• **Task requirements**
The task calls for each line of the records below in which the word "PBEsol" appears.

• **Records supplied**
Relaxed structures: Y2FeCo3B4

A uniaxial stress strained Y2FeCo3B4 along [001]. Positive strain is tensile. Indices refer to the conventional cell of the ordered crystal (C222). On the tetragonal axes of the simpler crystal in which Fe and Co aren't told apart, [001] is of the type <110>. The atoms and the rest of the lattice relaxed, so that the only stress is the imposed one.

Y2FeCo3B4 (C222), relaxed in r2SCAN (VASP):
{"group": "C222", "cell": {"a": 5.05, "b": 9.319, "c": 5.051}, "sites": [["B", "8l", 0.2473, 0.4092, 0.2474], ["Co", "2a", 0, 0, 0], ["Co", "2c", 0, 0.5, 0.5], ["Co", "2d", 0, 0, 0.5], ["Fe", "2b", 0, 0.5, 0], ["Y", "4k", 0.25, 0.25, 0.75]]}

Y2FeCo3B4 (C222), relaxed in vdW-DF (SIESTA):
{"group": "C222", "cell": {"a": 5.123, "b": 9.454, "c": 5.123}, "sites": [["B", "8l", 0.2469, 0.0952, 0.253], ["Co", "2a", 0, 0, 0], ["Co", "2b", 0, 0.5, 0], ["Co", "2c", 0, 0.5, 0.5], ["Fe", "2d", 0, 0, 0.5], ["Y", "4k", 0.25, 0.25, 0.7502]]}

Y2FeCo3B4 (C222), +1.2% uniaxial strain along [001], relaxed in PBEsol (VASP):
{"group": "C222", "cell": {"a": 5.009, "b": 9.148, "c": 5.077}, "sites": [["B", "8l", 0.2476, 0.095, 0.2522], ["Co", "2a", 0, 0, 0], ["Co", "2b", 0, 0.5, 0], ["Co", "2c", 0, 0.5, 0.5], ["Fe", "2d", 0, 0, 0.5], ["Y", "4k", 0.25, 0.25, 0.75]]}

Y2FeCo3B4 (C222), +1.2% uniaxial strain along [001], relaxed in vdW-DF (SIESTA):
{"group": "C222", "cell": {"a": 5.116, "b": 9.421, "c": 5.185}, "sites": [["B", "8l", 0.2468, 0.4056, 0.247], ["Co", "2a", 0, 0, 0], ["Co", "2c", 0, 0.5, 0.5], ["Co", "2d", 0, 0, 0.5], ["Fe", "2b", 0, 0.5, 0], ["Y", "4k", 0.25, 0.25, 0.7498]]}

Y2FeCo3B4 (C222), +2.4% uniaxial strain along [001], relaxed in PBEsol (VASP):
{"group": "C222", "cell": {"a": 5.001, "b": 9.119, "c": 5.137}, "sites": [["B", "8l", 0.2475, 0.0943, 0.2523], ["Co", "2a", 0, 0, 0], ["Co", "2b", 0, 0.5, 0], ["Co", "2c", 0, 0.5, 0.5], ["Fe", "2d", 0, 0, 0.5], ["Y", "4k", 0.25, 0.25, 0.75]]}

Y2FeCo3B4 (C222), +2.4% uniaxial strain along [001], relaxed in vdW-DF (SIESTA):
{"group": "C222", "cell": {"a": 5.108, "b": 9.393, "c": 5.246}, "sites": [["B", "8l", 0.2467, 0.0935, 0.2531], ["Co", "2a", 0, 0, 0], ["Co", "2b", 0, 0.5, 0], ["Co", "2c", 0, 0.5, 0.5], ["Fe", "2d", 0, 0, 0.5], ["Y", "4k", 0.25, 0.25, 0.7501]]}

Y2FeCo3B4 (C222), +3.6% uniaxial strain along [001], relaxed in PBEsol (VASP):
{"group": "C222", "cell": {"a": 4.993, "b": 9.094, "c": 5.197}, "sites": [["B", "8l", 0.2474, 0.0936, 0.2523], ["Co", "2a", 0, 0, 0], ["Co", "2b", 0, 0.5, 0], ["Co", "2c", 0, 0.5, 0.5], ["Fe", "2d", 0, 0, 0.5], ["Y", "4k", 0.25, 0.25, 0.75]]}

Y2FeCo3B4 (C222), +3.6% uniaxial strain along [001], relaxed in r2SCAN (VASP):
{"group": "C222", "cell": {"a": 5.023, "b": 9.241, "c": 5.232}, "sites": [["B", "8l", 0.247, 0.0887, 0.2527], ["Co", "2a", 0, 0, 0], ["Co", "2b", 0, 0.5, 0], ["Co", "2c", 0, 0.5, 0.5], ["Fe", "2d", 0, 0, 0.5], ["Y", "4k", 0.25, 0.25, 0.7499]]}

Y2FeCo3B4 (C222), +3.6% uniaxial strain along [001], relaxed in vdW-DF (SIESTA):
{"group": "C222", "cell": {"a": 5.1, "b": 9.367, "c": 5.308}, "sites": [["B", "8l", 0.2466, 0.4073, 0.2469], ["Co", "2a", 0, 0, 0], ["Co", "2c", 0, 0.5, 0.5], ["Co", "2d", 0, 0, 0.5], ["Fe", "2b", 0, 0.5, 0], ["Y", "4k", 0.25, 0.25, 0.7498]]}

Y2FeCo3B4 (C222), +3.6% uniaxial strain along [001], other dimensions held, relaxed in PBEsol (VASP):
{"group": "C222", "cell": {"a": 5.016, "b": 9.182, "c": 5.197}, "sites": [["B", "8l", 0.2474, 0.092, 0.2523], ["Co", "2a", 0, 0, 0], ["Co", "2b", 0, 0.5, 0], ["Co", "2c", 0, 0.5, 0.5], ["Fe", "2d", 0, 0, 0.5], ["Y", "4k", 0.25, 0.25, 0.7499]]}

Y2FeCo3B4 (C222), +3.6% uniaxial strain along [001], other dimensions held, relaxed in vdW-DF (SIESTA):
{"group": "C222", "cell": {"a": 5.123, "b": 9.452, "c": 5.308}, "sites": [["B", "8l", 0.2467, 0.0913, 0.2532], ["Co", "2a", 0, 0, 0], ["Co", "2b", 0, 0.5, 0], ["Co", "2c", 0, 0.5, 0.5], ["Fe", "2d", 0, 0, 0.5], ["Y", "4k", 0.25, 0.25, 0.75]]}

• **Problem solution**
Y2FeCo3B4 (C222), +1.2% uniaxial strain along [001], relaxed in PBEsol (VASP):
Y2FeCo3B4 (C222), +2.4% uniaxial strain along [001], relaxed in PBEsol (VASP):
Y2FeCo3B4 (C222), +3.6% uniaxial strain along [001], relaxed in PBEsol (VASP):
Y2FeCo3B4 (C222), +3.6% uniaxial strain along [001], other dimensions held, relaxed in PBEsol (VASP):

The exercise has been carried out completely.